Harvey refused to disclose details about security or the financial contract with the village.
– ‘Almost like war’ –
Figueroa said the Guerreros Unidos came guns blazing in June 2014 and rang the village bells to call a meeting, telling people that they would “clean” out members of rival gang Los Rojos.
The gang members made miners buy them food, fuel for their cars and phone cards. One 25-year-old mine worker said he forked over 1,000 pesos ($60) per week — nearly half his wages.
Nobody could leave town without permission.
“It’s as if we were all kidnapped,” said Juan, a 27-year-old mine machinery operator who, like most, declined to give his name over security fears.
In October 2014, federal forces raided Carrizalillo. An entire family fled, leaving behind clothes and toys that were left gathering dust.
In March this year, gunmen fired on Figueroa’s home as well as those of neighbors. After that, he covered his windows with cement.
In a separate incident that same month, three miners were kidnapped and found dead. Two women and a young man were killed in the village in another shooting, Figueroa said.
On October 28, federal police tried to arrest Lopez, but dozens of townspeople prevented them from doing so.
A National Security Commission official told AFP the matter was under investigation to determine why the officers wanted to arrest Lopez and to check allegations that the police were accompanied by a Guerreros Unidos member.
Carrizalillo and Nuevo Balsas, the fishing town prey to similar violence, are both close to Iguala, the city where 43 college students were abducted by local police and allegedly killed by the Guerreros Unidos.
In Nuevo Balsas, fishermen formed a vigilante force two years ago to fight off La Familia Michoacana drug cartel.
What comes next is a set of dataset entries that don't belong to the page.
First-principles data

At the B2GP-PLYP-D3(BJ)//ωB97X-D3(BJ) level, the loss of Cl⁻ from SiCl(NCO) on gas-phase electron attachment to leave neutral Si(NCO) (remark: not checked against measurements) shows a thermochemical threshold E_th(0 K) of 0.88 eV.

According to r2SCAN meta-GGA, an O atom (bonded to 4 In; 3.41 Å from the defect) at an O vacancy (charge 0; the missing O was bonded to 3 In; nearest metals In at 1.7 Å, In at 2.0 Å, In at 2.1 Å, In at 3.7 Å and In at 3.7 Å) in amorphous ternary oxide containing indium and gallium in a mole ratio of 3 to 1 (remark: not checked against measurements; a learned potential made the glass; the structure isn't a minimum in HSE06; it may ionize in a larger cell; with the core hole its sign may differ) has an O 1s XPS binding energy shift (initial-state approximation) referenced to the mean of all O sites in the defect-free film of 0.21 eV and a ΔE_B(O 1s, initial state) with respect to the same site in the defect-free cell of 0.06 eV.

At the ωB97X-D3(BJ) level, the gas-phase ligand exchange MoH2Cp2 + SiH2I2 → MoHCp2I + SiH3I shows a distance between the newly bonded Mo and I atoms in the first product of 2.78 angstrom, a Mo–I Mayer bond order in the first product (new bond) of 0.86, a partial atomic charge (Hirshfeld) on Mo in product 1 of 0.39 e, a length of the newly formed Si–H bond in the second product of 1.48 angstrom, a Mayer's bond order for the new silicon-hydrogen bond in the second-listed product of 0.95 and a partial atomic charge of silicon in the second product (Hirshfeld method) of 0.28 e.

At the PBEsol on r2SCAN geometries level, the (111) coherent twin boundary in BN in F-43m (rotational twin, under 2% in-plane biaxial compression) (remark: not checked against measurements) shows a planar fault energy of 47.8 mJ/m².

According to transition-state theory on rev-vdW-DF2//r2SCAN+rVV10, the reaction [C5H7O2]* + Ru(tmm)(CO)3 → [C5H7O2]Ru(tmm)(CO)2* + CO (Ru(tmm)(CO)3 = tricarbonyl(trimethylenemethane)ruthenium) at a full inhibitor layer of acetylacetone (enol) (bound by Hacac + NH2* → C5H7O2* + NH3; 3.4 per nm²), less one molecule per cell, on amorphous Si3N4 with 4.3 NH2 and 4.3 NH per nm² (1.16 nm² cell, gas at 10 Pa) (remark: not checked against measurements; an unconfirmed saddle; its edge-sharing tetrahedra may be unusually reactive; one patch of a glass that a learned potential made; the slab has a lower form; with estimated vibrations) has a log10(r_net / s⁻¹) per site at 150 °C, competing reactions neglected of -15.9, a log10(r_net / s⁻¹) per site at 250 °C, competing reactions neglected of -12.9 and a log10(r_net / s⁻¹) per site at 350 °C, competing reactions neglected of -10.8.

At the r2SCAN with HSE06 band edges level, the Mo interstitial in rhombohedral YOF (best-case growth conditions for incorporation, μ_Mo = 0 eV with the elemental standard state as zero) (remark: a lower state may be missing; an unsure finite-size correction; not checked against measurements) shows a formation energy at the VBM for charge state +5 of -7.34 eV, a formation energy at the VBM for charge state +4 of -6.45 eV and a formation energy at the VBM for charge state +3 of -4.57 eV.

According to HSE06 on r2SCAN+rVV10 geometries, a freestanding Al2O3 thin film with (010) surfaces and 3 cation layers derived from the bulk θ structure (C2/m) (orientation given in the axes of a 11.8 × 2.9 × 5.6 Å cell, both faces clean) (remark: not checked against measurements; the film left that phase as it relaxed, and what it became depends on the search) has a surface excess energy per unit area relative to the parent crystal, averaged over both sides of 1.176 J/m2, an energy relative to the bulk α (corundum, R-3c) phase of 828.4 meV per cation and an absolute vacuum-level difference between the two surfaces of 0.00 eV.

At the r2SCAN+rVV10 with PBEsol's Born charges and ε∞ level, the 8-formula-unit anatase TiO2 supercell with 4 Ge substituted for Ti (single stress-free SQS cell, P2221, axes as in undistorted anatase, a ≤ b, mechanically clamped monodomain at 0 K) (remark: this method missed its lab check) shows a minimum principal static relative permittivity of 14.3, an intermediate principal component of the diagonalized static dielectric tensor of 21.5 and a maximum principal static relative permittivity of 23.6.

At the PW6B95-D3(BJ)//ωB97X-D3(BJ) level, the prereaction complex for gas-phase formation of Nb(CH3O)Cl4 and HCl from NbCl5 and CH3OH by protonolysis (spin-zero state) (remark: not checked against measurements) shows an enthalpy minus the summed enthalpies of the isolated reactants, all at 298 K of -75.3 kJ mol⁻¹.

According to r2SCAN meta-GGA, polar orthorhombic (Pca21) HfO2 with Sc on 6.25% of the cation sites and compensating vacancies on 1.56% of the O sites ((001) film at -3% biaxial strain, one quasi-random Hf30Sc2O63 cell, lowest unconstrained path found for polarization reversal in 32 formula units) (remark: not checked against measurements; the path passes a structure below both polar states) has a ferroelectric switching barrier of 25.4 meV per formula unit.

At the r2SCAN meta-GGA level, Mn replacing Si in zinc blende GeSi (ordered structure, neutral charge state, 3 unpaired electrons) (remark: rough, as its electronic state depends on the k-points; sensitive to a small gap between the defect's levels) shows a minimum principal value of the onsite force-constant tensor Φ_ii of the manganese atom of 8.1 eV/Å², an on-site force constant of Mn along the intermediate principal axis of 8.1 eV/Å² and a Mn self-force constant along the stiffest principal axis of 10.7 eV/Å².

According to HSE06 on r2SCAN geometries, an In atom (bonded to 5 O; 3.69 Å from the defect) at interstitial H (charge -1; as H on metal; nearest metals Ga at 1.6 Å, In at 2.5 Å, In at 2.7 Å, Ga at 3.2 Å and Ga at 3.3 Å) in amorphous mixed oxide of indium, gallium and zinc in the atomic proportions 3:2:1 (remark: such values missed their lab check, which had only other elements; a learned potential made the glass; usually not the lowest form at this charge; includes a lasting rearrangement of the glass) has a ¹¹⁵In nuclear quadrupole coupling constant (C_Q) of 82 MHz.

At the r2SCAN with semicore states level, an O atom (bonded to 4 In at 2.10 to 2.26 Å) (the higher in coupling of 2 such) in amorphous mixed oxide of indium, gallium and zinc in the atomic proportions 10:1:1 (pristine structure from quench run 3) (remark: such values missed their lab check; a learned potential made the glass) shows a ¹⁷O quadrupolar coupling constant C_Q of 2.11 MHz.

According to r2SCAN ΔSCF on r2SCAN+rVV10 geometries, a surface Si atom (bonded to 3 O, and to C of the adsorbate; 0.9 Å below the adsorbate-free surface's top heavy atom) beside reacted AlMe3 (split into C2H6Al (on O) and CH3 (on Si)) on a-SiO2 with OH coverage of 4.1 nm⁻² (adsorbate coverage of 0.69 per nm²) (remark: its lab check passed, but had no case like this; one small patch, and a learned potential made the glass; the surface is metastable, as it has a lower form; other products may be lower) has an E_B(Si 2p3/2) (adsorbate-free surface E_vac = 0, calibrated to one experimental line) of 108.87 eV, a Si 2p3/2 relative binding energy (substrate line set to zero) of 0.01 eV, an initial-state contribution to the Si 2p3/2 core-level shift relative to the substrate peak of 0.00 eV and a final-state component of the Si 2p3/2 CLS (referenced to the substrate line) of 0.01 eV.

At the HISS + one-dimensional multiphonon theory with HSE06 coupling level, Se replacing O in monoclinic HfO2 in P2_1/c (3-fold Hf-coordinated O site, mean distance 2.08 Å, total magnetic moment 1 μB for q = +1 and 0 μB for q = 0) (remark: it has rearranged away from the named sites; one charge is never the lowest (negative U); the host also self-traps holes; from an extrapolated curve; such values missed their lab check badly, and real capture can be far faster) shows a direct multiphonon-emission cross section for valence-band hole capture at 300 K, q = 0 of 6.4e-22 cm².

At the RPBE//r2SCAN+rVV10 level, the reaction PhCOOH → C7H5O2* + H* (by O-H scission; PhCOOH = benzoic acid) on bare Ru(0001) (1.01 nm² cell) (remark: r2SCAN+rVV10 missed its lab check on barriers) shows an activation barrier relative to the adsorbed state of 0.52 eV and an E_TS − E(separated reactants) of 0.14 eV.

At the B2GP-PLYP-D3(BJ)//ωB97X-D3(BJ) level, gaseous CuI (name: copper monoiodide) (remark: not checked against measurements) shows an AEA of 1.36 eV.

According to r2SCAN meta-GGA, Rh6CaAs4 in P-6m2 (structure optimized with r2SCAN) has a mean Fermi velocity v_F of 3.52 ×10⁵ m/s.

At the CCSD(T)//ωB97X-D3(BJ) level, the bimolecular oxidative-addition reaction between NiCl2(g) and H2(g) producing NiH2Cl2(g) (remark: the same calculation in ωB97M-V missed its lab check on transition metals' reaction enthalpies; a large T1 diagnostic; a species has a lower, rearranged form; a species is a high-lying quintet, not what would really form) shows an enthalpy of reaction at 298 K of 398.9 kJ mol⁻¹.

At the r2SCAN meta-GGA level, an O atom (bonded to 1 Ga and 3 Zn; 3.39 Å from the defect) at an O vacancy holding one H (charge +1; as H on metal; the missing O was bonded to 2 In and 2 Zn; nearest metals In at 2.2 Å, Zn at 2.3 Å, Zn at 3.2 Å, In at 3.3 Å and Ga at 3.5 Å) in a-InGaZnO4 at a low density of 5.24 g/cm³ (remark: not checked against measurements; a learned potential made the glass; includes a lasting rearrangement of the glass; without the cell's charged background, about 0.2 eV higher per unit of positive charge; with the core hole its sign may differ) shows an O 1s XPS binding energy shift (initial-state approximation) referenced to the mean of all O sites in the defect-free film of 0.04 eV and a ΔE_B(O 1s, initial state) with respect to the same site in the defect-free cell of 0.03 eV.

According to a collision-limit estimate on PBE0-D3(BJ), the gas-phase reaction SiHEt3 → SiEt3 + H (remark: not checked against measurements) has a log10 k_∞ (s⁻¹), upper bound, 200 °C of -24.3, a log10 k_∞ (s⁻¹), upper bound, 300 °C of -17.1 and a log10 k_∞ (s⁻¹), upper bound, 400 °C of -12.1.

At the ωB97M-V//ωB97X-D3(BJ) level, the electron-impact fragmentation of V(OH)4 gas into the positive ion V(OH)3⁺ and the negative ion OH⁻ (remark: not checked against measurements) shows a thermochemical threshold E_th(0 K) of 9.78 eV.

According to LC-ωPBE-D3(BJ)/SMD//B3LYP-D4, the aqueous cleavage of the Sb-O bond of Sb(OH)2-OSb(OH)2 (a cluster model of the native oxide of a III-V compound of Sb) by acid hydrolysis with H3O⁺ (1 M etchant, 3 more waters treated explicitly, associative channel) (remark: this method missed its lab check; the change with temperature is unreliable; probably too high, as the hydronium must stay beside the bond) has a log10 of the pseudo-first-order Eyring rate constant per bond in s⁻¹ at 80 °C and 1 mol/L etchant of 7.5 and a log10 of the pseudo-first-order Eyring rate constant per bond in s⁻¹ at 160 °C and 1 mol/L etchant of 6.5.

At the PBE0-D3(BJ)/SMD//B3LYP-D4 with 12 explicit outer waters level, the aqueous equilibrium [TeO(OH)5]⁻ + H2O2 ⇌ [TeO(HO2)(OH)4]⁻ + H2O (ligand, in any protonation state: peroxide) (remark: not checked against measurements, and ωB97M-V/SMD's mean absolute error on binding constants is 1.8 log units) shows a log10(K_eq) at T = 25 °C of -0.1.

According to ωB97M-V/SMD//B3LYP-D4 with no outer waters, the aqueous conversion of [Co(C4H13N3)(H2O)3]²⁺ (octahedral, quartet, ligand bound by 3 amine N) to [Co(C4H13N3)(H2O)2]²⁺ (trigonal bipyramidal, quartet, ligand bound by 3 amine N) (balanced by liquid water; ligand, in any protonation state: diethylenetriamine) (remark: not checked against measurements) has a ΔG°(25 °C) of 5.4 kJ mol⁻¹.

At the one-shot HSE06 on r2SCAN+rVV10 orbitals and geometries level, a T-phase (P42/nmc) ZrO2 (101) film with 5 layers of metal ions and vacuum on both sides (top and bottom surfaces each with 4 HF added per 45 Å², Miller indices of the 3.6 × 3.6 × 5.2 Å cell) (remark: not checked against measurements; sensitive to the arrangement of H; the k-mesh can miss a band edge) shows an ionisation energy I (mean of top and bottom faces) of 8.21 eV, an E_vac − E_CBM averaged over both faces of 2.20 eV and a theoretical band-gap energy (counting any surface states) of 6.01 eV.

At the DFT (PBEsol) level, O at the Σ7 (321)[-111] symmetric tilt grain boundary in bcc W (solute concentration at the boundary of 1 atom/0.94 nm²) (remark: the same calculation in r2SCAN missed its lab check) shows a solute binding energy at the most stable site relative to an interstitial site in bulk W, negative if bound of -2.93 eV.

According to DD-r2SCAN, Os on a lattice site in Si-I (most stable configuration of each charge state) has an elastic dipole P at charge 0, with P_ij = P δ_ij (positive for expansion of the host) of -1.1 eV.

According to r2SCAN meta-GGA, B at the Rh(111)/N-terminated wurtzite AlN(000-1) coincidence interface (Γ = 1/0.75 atoms/nm², 4:3 interface supercell, twisted by 30°, AlN lattice strained -0.1% and -0.1%) (remark: not checked against measurements; an idealized interface, with no sites tried inside the AlN) has a solute binding energy at the most stable site relative to an interstitial site in bulk Rh, negative if bound of -0.40 eV.

According to r2SCAN+rVV10//rev-vdW-DF2, RuBr3 in P6_3/mcm (remark: not checked against measurements; has imaginary modes; open d shells are described poorly without a U) has a ΔG_f(200 °C) from Ru(s) and Br2(g, 1 bar), harmonic approximation of -0.329 eV atom⁻¹, a ΔG_f(300 °C) from Ru(s) and Br2(g, 1 bar), harmonic approximation of -0.269 eV atom⁻¹ and a ΔG_f(400 °C) from Ru(s) and Br2(g, 1 bar), harmonic approximation of -0.210 eV atom⁻¹.

At the transition-state theory on r2SCAN+rVV10 level, the reaction O-H* + Ru(EtCp)2 → O-Ru(EtCp)* + EtCpH (Ru(EtCp)2 = bis(ethylcyclopentadienyl)ruthenium) at a full inhibitor layer of acetic acid (bound by AcOH + OH* → C2H3O2* + H2O; 5.7 per nm²), less one molecule per cell, on native cobalt oxide, modelled as wurtzite CoO(0001) with 5.7 bridging OH/nm² (10 Pa gas pressure, 1.40 nm² cell) (remark: not checked against measurements; from a constrained structure, not a true saddle; with estimated vibrations) shows a log10 of the prefactor of the reaction from the adsorbed state in s⁻¹ at 250 °C of 13.3 and a log10 of the rate constant from the adsorbed state in s⁻¹ at 250 °C of -19.6.

According to r2SCAN meta-GGA, a Ga atom (bonded to 4 O; 3.85 Å from the defect) at an O vacancy (charge 0; the missing O was bonded to 3 Ga; nearest metals Ga at 1.5 Å, Ga at 1.7 Å, Ga at 2.7 Å, Zn at 3.1 Å and Zn at 3.2 Å) in amorphous ternary oxide containing gallium and zinc in a mole ratio of 1 to 1 (remark: not checked against measurements; a learned potential made the glass; with the core hole its sign may differ) has a Ga 1s XPS binding energy shift (initial-state approximation) referenced to the mean of all Ga sites in the defect-free film of -0.57 eV and a ΔE_B(Ga 1s, initial state) with respect to the same site in the defect-free cell of -0.26 eV.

Canada’s Torex also signed an agreement with state authorities in September to fund a permanent police presence in the communities surrounding its Media Luna mine.
Carrizalillo, meanwhile, is waiting for troops to return.
“We have homes without windows, with steel doors,” said Figueroa, who as well as his elected duties also drives a mine truck. “It’s almost as if we’re in a war.”